But once again the sun is out and though the ground is getting that crunchy firm feel to it, I don't really mind. The farmette is bright and beautiful. Even now, in a month that typically doesn't really present itself well.
Sparrow comes for a morning of play here. He is bundled of course and it strikes me that it would be fitting to sit him down next to a polar bear.
Okay okay okay, not for long. It's pleasantly warm in the farmhouse.
Oops! Without that jacket to stiffen him up, he loses his balance a bit...
Now here are strong arms to keep him upright! Breakfast. In the front room.
It stays cold in the morning and it stays cold in the afternoon when I pick up Snowdrop.
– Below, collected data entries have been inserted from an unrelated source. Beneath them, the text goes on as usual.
Crystal record: Ru3Ni2Cu (Pm)

This crystal was derived from Ru3Co2Cu (Pm; itself made from Co by substitution) by replacing Co by Ni.

VASP relaxed the cell in PBE, with PBE PAW potentials (Ni, Cu, Ru_pv), a 500 eV cutoff, Gaussian smearing of 0.1 eV. A copy was also relaxed with the machine-learned potential MACE-MPA-0.

Computing times, on virtual CPUs of a shared server
Method | k-points | One run
PBE (VASP) | 8×14×6 | 3.5 min on 2 CPUs
rSCAN (VASP) | 8×14×6 | 3.4 min on 8 CPUs
MACE-MPA-0 | n/a | under 1 s on 1 CPU
One run is the wall time to compute the 6-atom cell from scratch, at fixed geometry with those k-points, plus any analysis of its bands, orbitals and charges, which differs between methods.

The density of states is a broadened average over interpolated bands, and can be 20% or more from the value at the Fermi level itself. The properties listed below are for a state with no moment on Ni.

Formation energy (eV/atom): PBE gives 0.181, MACE-MPA-0 gives 0.178
Volume per atom (Å³): PBE gives 12.66, MACE-MPA-0 gives 12.70
Bulk modulus (GPa): MACE-MPA-0 gives 235
Density of states at E_F (states/eV per atom): PBE gives 1.34

It has no band gap in PBE, and the states at the Fermi level are mainly Ru d and Ni d.

At 0 K, MACE-MPA-0 finds no imaginary vibration in a supercell of 48 atoms. In PBE it is unstable against its elements.

Monoclinic, Pm (No. 6), with a = 4.497 Å, b = 2.625 Å, c = 6.432 Å, β = 90.0°
Ni 1a (0.997, 0, 0.997), 1b (0.151, 1/2, 0.673)
Cu 1b (0.855, 1/2, 0.325)
Ru 1b (0.487, 1/2, 0.998), 1a (0.657, 0, 0.666), 1a (0.353, 0, 0.342)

Orthorhombic BaGaAlSeS3 from first principles

This crystal was built from BaGaAlS4 (P4/nbm; itself a constructed crystal) by replacing 25% of the S by Se in an ordered pattern.

Method
We optimised the atoms and lattice with plane-wave r2SCAN in VASP, keeping the symmetry. We then ran the hybrid HSE06 (VASP) on the result. For comparison we relaxed it with PBEsol (VASP).

Computing times, on virtual CPUs of a shared Intel Xeon server
Method | k-points | One run
r2SCAN (VASP) | 3×3×4 | not given
PBEsol (VASP) | 3×3×4 | not given
r2SCAN+D3(BJ) (GPAW) | 3×3×4 | 4.6 min on 2 CPUs
HSE06 (VASP) | 2×2×3 | not given
DD-r2SCANH (VASP) | 2×2×3 | not given
One run is the wall time to compute the 14-atom cell from scratch, at fixed geometry with those k-points, plus any analysis of its bands, orbitals and charges, which differs between methods. One run of DD-r2SCANH (VASP) leaves out the run for its permittivity.

The formation energy's elemental references include the S8 molecule.

Structure
The crystal is orthorhombic (Aem2). Its primitive cell in POSCAR format:
BaGaAlSeS3
1.0
7.8969 -0.0045 0
-0.0045 7.8969 0
0 0 6.0153
Al S Se Ga Ba
2 6 2 2 2
Direct
0.4988 0.9988 0.0012
0.9988 0.4988 0.9988
0.8432 0.6525 0.2406
0.6525 0.8432 0.7594
0.3455 0.8455 0.2464
0.1525 0.3432 0.2406
0.3432 0.1525 0.7594
0.8455 0.3455 0.7536
0.1638 0.6638 0.7437
0.6638 0.1638 0.2563
0.4954 0.9954 0.5077
0.9954 0.4954 0.4923
0.0008 0.0008 0
0.5008 0.5008 0

Properties
Property | Method and value
Band gap (eV) | r2SCAN gives 2.91, HSE06 gives 3.53, PBEsol gives 2.29
Formation energy (eV/atom) | r2SCAN gives −1.525, PBEsol gives −1.314
Volume per atom (Å³) | r2SCAN gives 26.79, PBEsol gives 25.69
Bulk modulus (GPa) | r2SCAN gives 33, PBEsol gives 34

In r2SCAN the gap is indirect; the valence edge is mainly S p and Se p.

Stability
At 0 K, PBEsol finds no imaginary vibration at the zone centre. Its r2SCAN energy of mixing from BaGaAlS4 and BaGaAlSe4 in the P4/nbm structure is +5 meV/atom.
Computed properties of HfNb2N3 (Immm)

This crystal was modelled from HfZr2N3 (Immm; itself made from ZrN by substitution) by replacing Zr by Nb.

We optimised the atoms and lattice with plane-wave PBEsol in VASP, keeping the symmetry. For comparison we relaxed it with the machine-learned potential SevenNet-0.

Computing times, on virtual CPUs of a shared server
Method | k-points | One run
PBEsol (VASP) | 12×12×12 | 3.8 min on 1 CPU
r2SCAN+rVV10 (VASP) | 12×12×12 | 4.6 min on 4 CPUs
SevenNet-0 | n/a | under 1 s on 1 CPU
One run is the wall time to compute the 6-atom cell from scratch, at fixed geometry with those k-points, plus any analysis of its bands, orbitals and charges, which differs between methods.

A machine-learned potential finds that this structure, once disturbed, distorts and gains at least 15 meV per atom. The density of states is a broadened average over interpolated bands, and can be 20% or more from the value at the Fermi level itself.

The crystal is orthorhombic (Immm). Its primitive cell in POSCAR format:
HfNb2N3
1.0
-3.1086 0 0
0 4.3889 0
1.5543 -2.1945 -4.7651
N Nb Hf
3 2 1
Direct
0 0 0
0.3418 0.3418 0.6836
0.6582 0.6582 0.3164
0.3206 0.8206 0.6413
0.6794 0.1794 0.3587
0 0.5 0

Formation energy (eV/atom): PBEsol gives −1.498, SevenNet-0 gives −1.243
Volume per atom (Å³): PBEsol gives 10.84, SevenNet-0 gives 11.37
Density of states at E_F (states/eV per atom): PBEsol gives 0.31

It has no band gap in PBEsol, and the states at the Fermi level are mainly Nb d.

At 0 K, SevenNet-0 finds it unstable, with imaginary vibration at the zone centre (down to 123i cm⁻¹).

Pd12AuPb3 (P4/mmm)

Pd12AuPb3 was derived from Pd12NiSn3 (P4/mmm) by replacing Ni by Au, then replacing Sn by Pb.

Method
Structure relaxed by r2SCAN in the program VASP. Relaxed separately: PBEsol (VASP) and the machine-learned potential PET-OMat-S.

Computing times, on virtual CPUs of a shared AMD EPYC server
Method | k-points | One run
r2SCAN (VASP) | 7×7×2 | 4.1 min on 8 CPUs
PBEsol (VASP) | 7×7×2 | 2.9 min on 6 CPUs
r2SCAN+rVV10 (VASP) | 7×7×2 | 11 min on 6 CPUs
TASK (VASP) | 7×7×2 | 3.7 min on 6 CPUs
HSE06 (VASP) | 8×8×2 | 1.7 h on 16 CPUs
PET-OMat-S | n/a | under 1 s on 1 CPU
One run is the wall time to compute the 16-atom cell from scratch, at fixed geometry with those k-points, plus any analysis of its bands, orbitals and charges, which differs between methods. HSE06 (VASP) takes its exact exchange from every second k-point along each axis.

Optical values are for the mean permittivity over polarisations, from direct transitions, broadened by 0.1 eV or more, and lack excitons, local fields and phonons. They have a k-mesh of their own (10×10×4), which can leave them a few per cent off. Free electrons have Gaussian fillings of 0.2 eV here, and an assumed damping of 0.1 eV. In tests on known metals, the reflectance of orange or red light was typically 5 points off, but up to 30 in coloured ones such as copper and gold. In tests on known crystals, the index and extinction at 193 nm were typically 0.1 off, and at times 0.6.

The little girl initially doesn't notice, doesn't care. She made a kite. She wants to see it soar in some form of a mini flight.
At the farmette, she runs like the dickens down the path to the barn. The cheepers are convinced she's there to get them food. They fly to be first in line.
This is when she gets cold. Me, I had beat her to it a long time ago.
We retreat to the farmhouse.
("Playing" Jingle Bells...)
It's storybook ballet day and hard as it is to get her to stop her game, dance class pulls her like a magnet. We arrive only 45 seconds late!
Today's story is about Thanksgiving. The kids are good Pilgrims who discover a new settlement in America, sow seeds on it and have themselves a first feast. True, much is left out in the retelling of it and what she hears, does leave Snowdrop puzzled (I see her hand shoot up to inquire about how it is that they discovered a new colony in America), but in the end she is one happy little Pilgrim, with a tutu underneath her starched white apron.
Evening. I cook up a pot of soup that Ed and I will dip into for the next few days. The cheepers sleep, the lights on the porch look twice as bright on this crisp cold night. Winter came early this year. That's okay: so long as it leaves early too and has plenty of sunshine sprinkled throughout.